__Exercise goal__:
Every line of the data below needs to be reproduced exactly.

__Task material__:

Calculated properties

[HSE06 hybrid DFT] europium(II) hydride [Pnma] (remark: doubtful: it includes the strain energy of another functional's geometry): enthalpy of formation = -0.61 eV per atom
[r2SCAN meta-GGA] CaTi2WO8 [C2/m]: enthalpy of formation = -2.98 eV per atom
[HSE06+D3(BJ)] Ti2PS2 [R-3m] (remark: doubtful: it includes the strain energy of another functional's geometry): enthalpy of formation = -1.44 eV per atom
[MACE-MPA-0+D3(BJ) (machine-learned potential)] lithium tantalate [Cmcm]: enthalpy of formation = -2.70 eV per atom [experimental value: LiTaO3 (rhombohedral, R3c): formation enthalpy = -1416 kJ/mol (powder, 298 K, oxide melt solution calorimetry with thermochemical cycle)]
[r2SCAN meta-GGA] Al2GaLa2Si3 [Pm]: enthalpy of formation = -0.49 eV per atom
[BLYP] Ir2Cr [P-62m] (remark: doubtful: it includes the strain energy of another functional's geometry): enthalpy of formation = -0.11 eV per atom
[WC] sodium tetrathiotantalate [I-42m] (remark: doubtful: it includes the strain energy of another functional's geometry): enthalpy of formation = -1.16 eV per atom
[PET-OMat-S (machine-learned potential)] Mn3C2 [R-3c]: enthalpy of formation = -0.09 eV per atom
BaSrCu2Cr2As4 [C222]
functional: r2SCAN meta-GGA
mean distance from Sr to its 20 nearest neighbours: 3.695 Å

Rh4SrBaGe2As2 [Amm2, #38]
functional: r2SCAN meta-GGA
mean distance from Sr to its 20 nearest neighbours: 3.660 Å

compound, functional, remark, result
BeSiN2 (010)/trigonal GeO2 (10-11) junction, r²SCAN+rVV10, -, work per unit area to separate the interface into two free surfaces 2.28 J/m2; minimum distance across the interface d_min 1.61 Å; interface dipole -0.758 eV
InOBr on TiNBr, r²SCAN+rVV10 with HSE06 band edges, -, conduction band discontinuity ΔE_c (positive if higher in InOBr) 1.03 eV
P-6m2 WN(0001) on R-3c CaCO3(0001), r²SCAN+rVV10 with HSE06 band edges, this method failed a lab check: a barrier's change between two metals on one substrate, barrier height Φ_Bn 3.18 eV; barrier height Φ_Bp 3.95 eV
BaWO4 (101)/SnO2 (101) junction, r²SCAN+rVV10 with HSE06 band edges, -, valence band discontinuity ΔE_v (positive if higher in BaWO4) -0.329 eV; conduction band discontinuity ΔE_c (positive if higher in BaWO4) 3.03 eV
AuSn4 (010)/Bi2OS2 (001) junction, r²SCAN+rVV10, -, minimum distance across the interface d_min 2.53 Å; interface dipole 0.0610 eV
AuNi on amorphous HfO2, r2SCAN meta-GGA, a learned potential made the glass; this method failed a lab check: effective work function on HfO₂, WF_eff 4.61 eV
In0.25Al0.75N/Al0.3125Ga0.6875N heterojunction (substrate: GaN(0001)), HSE06 + spin-orbit coupling, -, calculated energy gap of Al0.3125Ga0.6875N 3.80 eV
Ti3InN (100)/BaMoO3 (100) junction, r²SCAN+rVV10, -, work per unit area to separate the interface into two free surfaces 5.36 J/m2; minimum distance across the interface d_min 1.96 Å; ΔΦ (Ti3InN relative to BaMoO3) 0.363 eV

__Result for this exercise__:
Calculated properties

[HSE06 hybrid DFT] europium(II) hydride [Pnma] (remark: doubtful: it includes the strain energy of another functional's geometry): enthalpy of formation = -0.61 eV per atom
[r2SCAN meta-GGA] CaTi2WO8 [C2/m]: enthalpy of formation = -2.98 eV per atom
[HSE06+D3(BJ)] Ti2PS2 [R-3m] (remark: doubtful: it includes the strain energy of another functional's geometry): enthalpy of formation = -1.44 eV per atom
[MACE-MPA-0+D3(BJ) (machine-learned potential)] lithium tantalate [Cmcm]: enthalpy of formation = -2.70 eV per atom [experimental value: LiTaO3 (rhombohedral, R3c): formation enthalpy = -1416 kJ/mol (powder, 298 K, oxide melt solution calorimetry with thermochemical cycle)]
[r2SCAN meta-GGA] Al2GaLa2Si3 [Pm]: enthalpy of formation = -0.49 eV per atom
[BLYP] Ir2Cr [P-62m] (remark: doubtful: it includes the strain energy of another functional's geometry): enthalpy of formation = -0.11 eV per atom
[WC] sodium tetrathiotantalate [I-42m] (remark: doubtful: it includes the strain energy of another functional's geometry): enthalpy of formation = -1.16 eV per atom
[PET-OMat-S (machine-learned potential)] Mn3C2 [R-3c]: enthalpy of formation = -0.09 eV per atom
BaSrCu2Cr2As4 [C222]
functional: r2SCAN meta-GGA
mean distance from Sr to its 20 nearest neighbours: 3.695 Å

Rh4SrBaGe2As2 [Amm2, #38]
functional: r2SCAN meta-GGA
mean distance from Sr to its 20 nearest neighbours: 3.660 Å

compound, functional, remark, result
BeSiN2 (010)/trigonal GeO2 (10-11) junction, r²SCAN+rVV10, -, work per unit area to separate the interface into two free surfaces 2.28 J/m2; minimum distance across the interface d_min 1.61 Å; interface dipole -0.758 eV
InOBr on TiNBr, r²SCAN+rVV10 with HSE06 band edges, -, conduction band discontinuity ΔE_c (positive if higher in InOBr) 1.03 eV
P-6m2 WN(0001) on R-3c CaCO3(0001), r²SCAN+rVV10 with HSE06 band edges, this method failed a lab check: a barrier's change between two metals on one substrate, barrier height Φ_Bn 3.18 eV; barrier height Φ_Bp 3.95 eV
BaWO4 (101)/SnO2 (101) junction, r²SCAN+rVV10 with HSE06 band edges, -, valence band discontinuity ΔE_v (positive if higher in BaWO4) -0.329 eV; conduction band discontinuity ΔE_c (positive if higher in BaWO4) 3.03 eV
AuSn4 (010)/Bi2OS2 (001) junction, r²SCAN+rVV10, -, minimum distance across the interface d_min 2.53 Å; interface dipole 0.0610 eV
AuNi on amorphous HfO2, r2SCAN meta-GGA, a learned potential made the glass; this method failed a lab check: effective work function on HfO₂, WF_eff 4.61 eV
In0.25Al0.75N/Al0.3125Ga0.6875N heterojunction (substrate: GaN(0001)), HSE06 + spin-orbit coupling, -, calculated energy gap of Al0.3125Ga0.6875N 3.80 eV
Ti3InN (100)/BaMoO3 (100) junction, r²SCAN+rVV10, -, work per unit area to separate the interface into two free surfaces 5.36 J/m2; minimum distance across the interface d_min 1.96 Å; ΔΦ (Ti3InN relative to BaMoO3) 0.363 eV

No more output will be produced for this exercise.